I created a table to see the effects of removing lines with profanity. It only removed 912 sentences, equivalent to <1% of the total set.
fourWords <- "[Ss][Hh][Ii][Tt]|[Pp][Ii][Ss][Ss]|[Ff][Uu][Cc][Kk]|[Cc][Uu][Nn][Tt]"
corpusClean <- corpus_trim(corpus, exclude_pattern = fourWords, what = "sentences")
profanityTable <- data.frame(WithProfanity = c(sum(count_sentences(corpus))),
noProfanity = c(sum(count_sentences(corpusClean))),
sentencesRemoved = c(sum(count_sentences(corpus)) - sum(count_sentences(corpusClean))),
percReduction = c(1 - sum(count_sentences(corpusClean) / sum(count_sentences(corpus)))))
profanityTable
## WithProfanity noProfanity sentencesRemoved percReduction
## 1 124492 123580 912 0.007325772
Finally I used the tokens() function from the quanteda package to remove punctuation, numbers, symbols, and URLs. These characters would get in the way of analysis.
tokensClean <- tokens(corpusClean, remove_punct = TRUE, remove_numbers = TRUE, remove_symbols = TRUE, remove_url = TRUE)
Comfortable with the dataset, I decided to do some more visual exploration. I plotted a histogram of word frequency. It excluded stopwords like “is” and “the,” which would dominate the frequency. The histogram demonstrates the extreme concentrations of word frequency. A very small number of words appear thousands of times, whereas tens of thousands of words appear very few times.
This analysis relies on more packages. I use quanteda functions for all of the NLP (tokens_remove(), dfm(), textstat_frequency(), etc.) I use ggplot2 (via Tidyverse) for plotting.
library(tidyverse)
tokensClean %>%
tokens_remove(pattern = stopwords('en')) %>%
dfm(tolower = TRUE) %>%
textstat_frequency() %>%
ggplot(aes(x = frequency)) +
geom_histogram(binwidth = 1, aes(fill = "red")) +
theme(legend.position = "none") +
labs(x = "Number of Appearances of Word", y = "Frequency") +
scale_y_log10()
I was curious to see what the most frequent words (excl. stopwords) were, so I plotted the frequency of the top 20. The word ‘said’ was the runaway winner, with nearly 6,000 appearances.
tokensClean %>%
tokens_remove(pattern = stopwords('en')) %>%
dfm(tolower = TRUE) %>%
textstat_frequency(n = 20) %>%
ggplot(aes(x = reorder(feature, frequency), y = frequency)) +
geom_point() +
coord_flip() +
labs(x = "Number of word appearances", y = "Frequency")

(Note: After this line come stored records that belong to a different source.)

We ran r²SCAN on VMn2Te4 [C2/m, monoclinic] (remark: metallic, and in good metals electrons carry most of the heat) and found that its ratio of bulk modulus to shear modulus is 2.12, its speed of sound (longitudinal) is 3.73 km/s, its transverse sound velocity is 2.01 km/s, its average elastic wave velocity v_m is 2.24 km/s, its θ_D is 227 K and its theoretical minimum κ_L is 0.50 W m⁻¹ K⁻¹.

We ran GFN1-xTB (tight binding) on ordered Ga0.75Al0.25N in Pm, monoclinic (-1.5% biaxial strain in the (001) plane) and found that its atomic volume is 12.5 A^3/atom.
When rock salt ClNa in Fm-3m, cubic is calculated with r2SCAN+rVV10, the atomic volume is 21.2 A^3/atom. Measurements on it find a volume of 21.99 Å³/atom (293 K, diffraction).
We ran PET-OMAD-S+D3(BJ) (machine-learned potential) on ordered W0.5Mo0.5S1.75Se0.25 in Pm, monoclinic (-0.8% biaxial strain in the (001) plane) and found that its atomic volume is 16.5 A^3/atom.
When Hf2ZrTiO8 in P-4m2 (+0.8% biaxial strain in the (001) plane) is calculated with DFT (LDA), the atomic volume is 13.1 A^3/atom.
We ran PET-MAD-S 1.6 (machine-learned potential) on AlIn2PbSr2 in P3m1, trigonal (+3.6% uniaxial strain along [1-100]) and found that its atomic volume is 30.2 A^3/atom.
We ran PET-OMAD-S+D3(BJ) (machine-learned potential) on cristobalite-type BPO4 in I-4 and found that its atomic volume is 10.4 A^3/atom. When it is measured, the volume is 10.38 Å³/atom (diffraction).
When Al3AsPSb in P3m1, trigonal is calculated with PET-OMat-S (machine-learned potential), the atomic volume is 24.7 A^3/atom.
We ran DFT (PBE) on ordered Ga0.5Al0.5P in Pmc21, orthorhombic and found that its atomic volume is 20.9 A^3/atom.
When Pb4S5Sn in I4/mmm, tetragonal is calculated with PET-OMAD-S (machine-learned potential), the atomic volume is 25.3 A^3/atom.
We ran DFT (PBEsol) on pre-perovskite PbTiO3 in I4/m (+1% biaxial strain in the (110) plane) and found that its atomic volume is 14.7 A^3/atom. In experiments on unstrained PbTiO3 (I4/m), the volume is 14.65 Å³/atom (293 K, diffraction).
When Cu2CoSnS4 in C2 is calculated with DFT (PBE), the atomic volume is 19.7 A^3/atom. As measured, Cu2CoSnS4 (I-42m) has a volume of 19.63 Å³/atom (diffraction).
When brunogeierite (Fe2GeO4) is calculated with SevenNet-l3i5 (machine-learned potential), the atomic volume is 11.1 A^3/atom. In experiments on it, the volume is 10.63 Å³/atom (diffraction).
When O4TaV in Cmmm, orthorhombic is calculated with DFT (PBE), the atomic volume is 11.3 A^3/atom.
When AgCu3Pt in R3m, rhombohedral is calculated with DFT (LDA), the atomic volume is 13.0 A^3/atom.
When C in Fd-3m (+0.5% biaxial strain in the (111) plane) is calculated with DFT (PBEsol), the atomic volume is 5.7 A^3/atom. In the lab, unstrained C (Fd-3m) shows a volume of 5.67 Å³/atom (313 K, diffraction).
We ran MACE-MPA-0 (machine-learned potential) on Cr2HfN3 in I4/mmm, tetragonal and found that its atomic volume is 10.1 A^3/atom.
When Ba2H6Hg in I4/mmm, tetragonal is calculated with DFT (PBEsol), the atomic volume is 14.4 A^3/atom.
When GaAl2PAs2 in Cm is calculated with SevenNet-0+D3(BJ) (machine-learned potential), the atomic volume is 21.9 A^3/atom.
We ran DFT (PBEsol) on CsHf2LuO6 in Amm2, orthorhombic (at 1.5 GPa) and found that its atomic volume is 13.9 A^3/atom.
When Mg3Zn5S8 in Pm (-2% biaxial strain in the (100) plane) is calculated with DFT (r2SCAN), the atomic volume is 20.2 A^3/atom.
We ran GFN1-xTB (tight binding) on InGa3As4 in Amm2 (+1.5% biaxial strain in the (001) plane) and found that its atomic volume is 24.6 A^3/atom.
When F12HfWZr2 in R-3m, rhombohedral (+0.75% uniaxial strain along [1-100]) is calculated with DFT (LDA), the atomic volume is 16.4 A^3/atom.
We ran AM05 on ordered In0.2Al0.8N in R-3m, rhombohedral (-2.25% biaxial strain in the (0001) plane) and found that its atomic volume is 8.9 A^3/atom.
We ran DFT (PBEsol) on rock salt ClK in Fm-3m, cubic and found that its atomic volume is 30.5 A^3/atom. As measured, it has a volume of 31.08 Å³/atom (298 K, diffraction).
When CNTi2 in R-3m, rhombohedral (+1% biaxial strain in the (0001) plane) is calculated with DFT (r2SCAN), the atomic volume is 10.0 A^3/atom.
When FeO6Sr2Ti in Fm-3m, cubic is calculated with LAK (remark: doubtful), the atomic volume is 12.0 A^3/atom.
When NiPt3Si4 in Pm, monoclinic (+1% biaxial strain in the (010) plane) is calculated with DFT (PBE), the atomic volume is 14.7 A^3/atom.
When zinc-blende CdTe in F-43m is calculated with PET-OMAD-S (machine-learned potential), the atomic volume is 34.3 A^3/atom. As measured, it has a volume of 34.01 Å³/atom (diffraction).
We ran PET-OMat-S (machine-learned potential) on H6LiNa2 in P-62m, hexagonal and found that its atomic volume is 10.0 A^3/atom.
We ran DFT (PBE) on Zr2SiGe in Pmmm (remark: doubtful) and found that its atomic volume is 18.8 A^3/atom.
We ran PET-OMAD-S (machine-learned potential) on ordered PbS0.75Te0.25 in Cm, monoclinic (P1 order with 46% unlike pairs) and found that its atomic volume is 27.8 A^3/atom.
We ran PET-MAD-S 1.6 (machine-learned potential) on dolomite-type Mg0.5Cd0.5CO3 (-1% biaxial strain in the (0001) plane) and found that its atomic volume is 10.2 A^3/atom. When unstrained Mg0.5Cd0.5CO3 (R-3) is measured, the volume is 10.30 Å³/atom (diffraction).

Next I looked at the most frequent bigrams. I again excluded stopwords, though I plan to leave stopwords in the final model. Not surprisingly, the frequencies fell dramatically, with the top bigram (“last year”) appearing a little over 350 times. As the n in ngram increases, the frequencies fall.
tokensClean %>%
tokens_remove(pattern = stopwords('en')) %>%
tokens_ngrams(n = 2) %>%
dfm(tolower = TRUE) %>%
textstat_frequency(n = 20) %>%
ggplot(aes(x = reorder(feature, frequency), y = frequency)) +
geom_point() +
coord_flip() +
labs(x = "Number of Appearances of N-gram", y = "Frequency")
Finally I checked to see how many unique words would be needed to cover 50%, 90% of all word instances. This time it does include stopwords. This would give me a sense of how small I could make my model without losing too much accuracy. What I can see from this plot and table is that a few words account for a large percentage of total words. The top 10 words account for over 20% of total words! A mere 150 words account for over 50% of total words. The marginal coverage diminishes rapidly, though. At 1000 words, we achieve 70% coverage – 6.6x as many words for only 20% more coverage. To surpass 80% coverage, we need 3000 words.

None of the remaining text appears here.